→ PROBLEM REQUIREMENTS
Please list every country that the book review says a chapter of the book is about.

The man behind the Al Qaeda network

Before the world began telling stories about bin Laden, he was creating his own myths

When two Russian passenger jets slammed into the ground nearly simultaneously last week, the first word government officials uttered was "terrorism."

These days, that word means one thing: Osama bin Laden. He is linked to every terror attack in the past decade, either for issuing orders or for providing inspiration. There is little doubt that he has single-handedly changed the course of human events.

Still, although just about everyone now knows him on a first-name basis, few know more than a little about the man himself, the world he came from, or how events in that part of the world helped shape who he's become. This newly released book could change that. Jonathan Randal, a former Washington Post reporter who spent 40 years covering and living in Middle East hot spots, has written "Osama: The Making of a Terrorist."

Although unable to meet with the Al Qaeda leader personally, Randal ably weaves together what's been reported about Osama's early and middle years, creating a much fuller portrayal of a person deeply affected by familial relationships and the struggle for peace in the Middle East.

At the same time, Randal punctures much of the Osama myth. He shows how bin Laden not only grew as a human being but capably reinvented himself time and again, playing the media as deftly as any polished politician.

Still, the title of the book is a bit misleading. It is not so much a bin Laden biography as a primer on the past 40 years of the region's history and its entangled relations with the United States. Each chapter characterizes a period in bin Laden's life: one on the ultrareligious Saudi Arabia, where bin Laden grew up; another on Afghanistan, where bin Laden honed his fighting and leadership skills; another on the Sudan, where bin Laden based his operations for a short period; and another on Algeria, where jihadists have long struggled for an Islamic state.

→ INPUT DATA
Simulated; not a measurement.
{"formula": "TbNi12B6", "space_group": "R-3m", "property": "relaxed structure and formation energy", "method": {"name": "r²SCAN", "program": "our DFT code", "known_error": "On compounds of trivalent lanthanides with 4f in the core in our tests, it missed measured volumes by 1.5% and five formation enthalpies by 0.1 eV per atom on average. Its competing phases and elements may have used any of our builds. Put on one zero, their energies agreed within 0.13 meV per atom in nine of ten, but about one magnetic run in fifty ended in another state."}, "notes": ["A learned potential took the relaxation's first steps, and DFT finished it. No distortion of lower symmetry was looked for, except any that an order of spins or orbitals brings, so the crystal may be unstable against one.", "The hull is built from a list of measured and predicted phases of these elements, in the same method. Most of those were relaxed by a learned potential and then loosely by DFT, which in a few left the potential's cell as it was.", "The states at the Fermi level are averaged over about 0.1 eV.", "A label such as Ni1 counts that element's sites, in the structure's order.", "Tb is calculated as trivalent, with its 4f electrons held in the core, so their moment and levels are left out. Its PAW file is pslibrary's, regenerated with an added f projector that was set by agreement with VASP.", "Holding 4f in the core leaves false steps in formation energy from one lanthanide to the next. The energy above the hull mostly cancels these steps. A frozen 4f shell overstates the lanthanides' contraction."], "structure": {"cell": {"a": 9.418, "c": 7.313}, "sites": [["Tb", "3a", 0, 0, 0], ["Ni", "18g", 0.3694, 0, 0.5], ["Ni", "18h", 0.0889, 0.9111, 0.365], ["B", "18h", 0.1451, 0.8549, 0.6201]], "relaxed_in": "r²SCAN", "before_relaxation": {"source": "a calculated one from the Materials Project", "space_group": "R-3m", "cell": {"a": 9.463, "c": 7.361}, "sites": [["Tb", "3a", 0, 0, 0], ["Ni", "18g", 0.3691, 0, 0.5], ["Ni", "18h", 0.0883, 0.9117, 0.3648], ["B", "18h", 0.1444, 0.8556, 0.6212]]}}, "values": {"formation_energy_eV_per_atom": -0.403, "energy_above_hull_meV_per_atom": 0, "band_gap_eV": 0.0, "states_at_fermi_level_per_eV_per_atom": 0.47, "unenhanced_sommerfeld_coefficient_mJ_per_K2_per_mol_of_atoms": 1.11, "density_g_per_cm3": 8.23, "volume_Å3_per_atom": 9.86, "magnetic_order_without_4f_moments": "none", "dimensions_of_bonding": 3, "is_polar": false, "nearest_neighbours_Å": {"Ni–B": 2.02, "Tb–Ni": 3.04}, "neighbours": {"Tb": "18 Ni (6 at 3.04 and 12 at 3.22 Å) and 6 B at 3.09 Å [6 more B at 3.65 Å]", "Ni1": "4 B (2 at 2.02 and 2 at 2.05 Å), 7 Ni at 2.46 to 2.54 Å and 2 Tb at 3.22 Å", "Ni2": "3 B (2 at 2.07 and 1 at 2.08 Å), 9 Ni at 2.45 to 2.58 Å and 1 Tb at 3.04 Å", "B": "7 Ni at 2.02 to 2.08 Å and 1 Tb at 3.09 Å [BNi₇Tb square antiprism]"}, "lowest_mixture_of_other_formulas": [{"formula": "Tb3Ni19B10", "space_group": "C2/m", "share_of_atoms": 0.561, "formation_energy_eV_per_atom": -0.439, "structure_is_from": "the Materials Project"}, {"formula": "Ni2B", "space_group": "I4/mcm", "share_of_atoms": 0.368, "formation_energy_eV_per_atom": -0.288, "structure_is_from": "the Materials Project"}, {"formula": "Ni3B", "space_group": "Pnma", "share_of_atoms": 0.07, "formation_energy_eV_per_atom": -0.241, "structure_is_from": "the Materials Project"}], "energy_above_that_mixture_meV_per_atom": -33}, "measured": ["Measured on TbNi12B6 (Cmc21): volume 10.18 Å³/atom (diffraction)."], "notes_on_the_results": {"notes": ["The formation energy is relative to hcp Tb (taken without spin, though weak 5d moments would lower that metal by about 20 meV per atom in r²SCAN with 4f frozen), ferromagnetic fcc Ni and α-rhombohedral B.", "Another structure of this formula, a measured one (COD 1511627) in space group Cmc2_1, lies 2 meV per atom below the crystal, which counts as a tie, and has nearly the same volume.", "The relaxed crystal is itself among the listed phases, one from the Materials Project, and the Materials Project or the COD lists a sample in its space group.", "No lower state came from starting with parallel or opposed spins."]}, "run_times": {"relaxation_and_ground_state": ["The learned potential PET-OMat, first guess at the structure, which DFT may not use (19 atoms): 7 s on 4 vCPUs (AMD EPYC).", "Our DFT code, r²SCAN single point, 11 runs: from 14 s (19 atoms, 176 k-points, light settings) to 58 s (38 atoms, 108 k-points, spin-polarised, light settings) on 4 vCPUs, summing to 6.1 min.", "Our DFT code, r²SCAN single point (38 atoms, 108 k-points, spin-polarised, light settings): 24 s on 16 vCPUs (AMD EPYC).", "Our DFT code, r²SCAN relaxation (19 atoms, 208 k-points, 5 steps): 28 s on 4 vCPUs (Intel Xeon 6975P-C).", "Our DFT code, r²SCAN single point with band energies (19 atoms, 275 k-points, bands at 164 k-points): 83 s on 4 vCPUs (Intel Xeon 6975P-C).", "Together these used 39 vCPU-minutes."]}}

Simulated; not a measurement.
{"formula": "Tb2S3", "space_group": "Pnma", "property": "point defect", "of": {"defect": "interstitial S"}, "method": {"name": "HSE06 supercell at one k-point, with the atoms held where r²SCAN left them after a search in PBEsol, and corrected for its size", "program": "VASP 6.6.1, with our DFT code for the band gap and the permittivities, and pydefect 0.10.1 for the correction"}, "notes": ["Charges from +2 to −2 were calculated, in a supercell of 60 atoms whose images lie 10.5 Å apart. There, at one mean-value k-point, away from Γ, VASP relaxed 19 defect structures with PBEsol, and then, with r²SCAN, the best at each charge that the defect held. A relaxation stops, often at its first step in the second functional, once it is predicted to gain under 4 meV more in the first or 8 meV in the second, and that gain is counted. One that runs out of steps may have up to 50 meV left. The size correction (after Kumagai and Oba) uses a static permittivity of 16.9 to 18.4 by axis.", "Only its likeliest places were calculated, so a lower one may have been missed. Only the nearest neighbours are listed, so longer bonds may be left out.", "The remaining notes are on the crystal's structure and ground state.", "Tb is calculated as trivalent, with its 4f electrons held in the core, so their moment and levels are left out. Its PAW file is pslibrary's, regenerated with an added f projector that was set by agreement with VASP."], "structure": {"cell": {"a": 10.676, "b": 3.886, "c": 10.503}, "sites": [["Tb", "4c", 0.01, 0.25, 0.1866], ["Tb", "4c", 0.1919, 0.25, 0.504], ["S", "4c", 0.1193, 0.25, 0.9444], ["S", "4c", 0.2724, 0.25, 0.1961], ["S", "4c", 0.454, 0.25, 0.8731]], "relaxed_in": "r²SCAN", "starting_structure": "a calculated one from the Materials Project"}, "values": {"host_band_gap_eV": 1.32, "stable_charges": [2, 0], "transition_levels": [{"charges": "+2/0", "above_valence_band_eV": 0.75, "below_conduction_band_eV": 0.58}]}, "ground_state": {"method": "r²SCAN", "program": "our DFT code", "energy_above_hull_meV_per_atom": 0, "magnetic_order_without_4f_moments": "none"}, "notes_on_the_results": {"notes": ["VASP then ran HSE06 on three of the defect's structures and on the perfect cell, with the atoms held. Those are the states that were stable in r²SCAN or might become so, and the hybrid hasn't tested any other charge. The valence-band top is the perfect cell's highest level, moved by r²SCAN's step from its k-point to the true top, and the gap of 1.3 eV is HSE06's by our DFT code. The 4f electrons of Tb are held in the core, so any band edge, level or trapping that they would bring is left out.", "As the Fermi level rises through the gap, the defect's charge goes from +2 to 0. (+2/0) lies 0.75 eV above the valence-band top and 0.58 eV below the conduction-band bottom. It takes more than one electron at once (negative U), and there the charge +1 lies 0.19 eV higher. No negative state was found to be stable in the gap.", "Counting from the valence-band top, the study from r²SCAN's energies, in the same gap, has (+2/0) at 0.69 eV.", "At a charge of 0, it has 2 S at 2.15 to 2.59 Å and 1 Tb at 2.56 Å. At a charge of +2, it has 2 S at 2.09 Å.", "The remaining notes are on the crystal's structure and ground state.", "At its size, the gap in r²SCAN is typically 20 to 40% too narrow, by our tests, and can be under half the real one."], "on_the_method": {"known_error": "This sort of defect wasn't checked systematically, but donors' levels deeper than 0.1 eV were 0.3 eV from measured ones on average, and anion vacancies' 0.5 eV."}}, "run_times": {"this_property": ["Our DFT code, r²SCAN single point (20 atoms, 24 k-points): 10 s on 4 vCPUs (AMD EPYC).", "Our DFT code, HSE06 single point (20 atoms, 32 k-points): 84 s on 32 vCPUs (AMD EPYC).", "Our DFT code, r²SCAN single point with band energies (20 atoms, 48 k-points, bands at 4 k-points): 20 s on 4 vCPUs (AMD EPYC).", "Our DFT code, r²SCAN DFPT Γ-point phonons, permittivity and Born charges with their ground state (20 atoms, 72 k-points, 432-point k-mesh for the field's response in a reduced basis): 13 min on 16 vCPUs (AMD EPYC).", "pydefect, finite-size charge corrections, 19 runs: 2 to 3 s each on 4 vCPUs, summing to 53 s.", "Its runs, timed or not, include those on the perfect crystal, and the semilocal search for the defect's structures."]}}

→ RESULT OF THIS EXERCISE
Saudi Arabia, Afghanistan, the Sudan, Algeria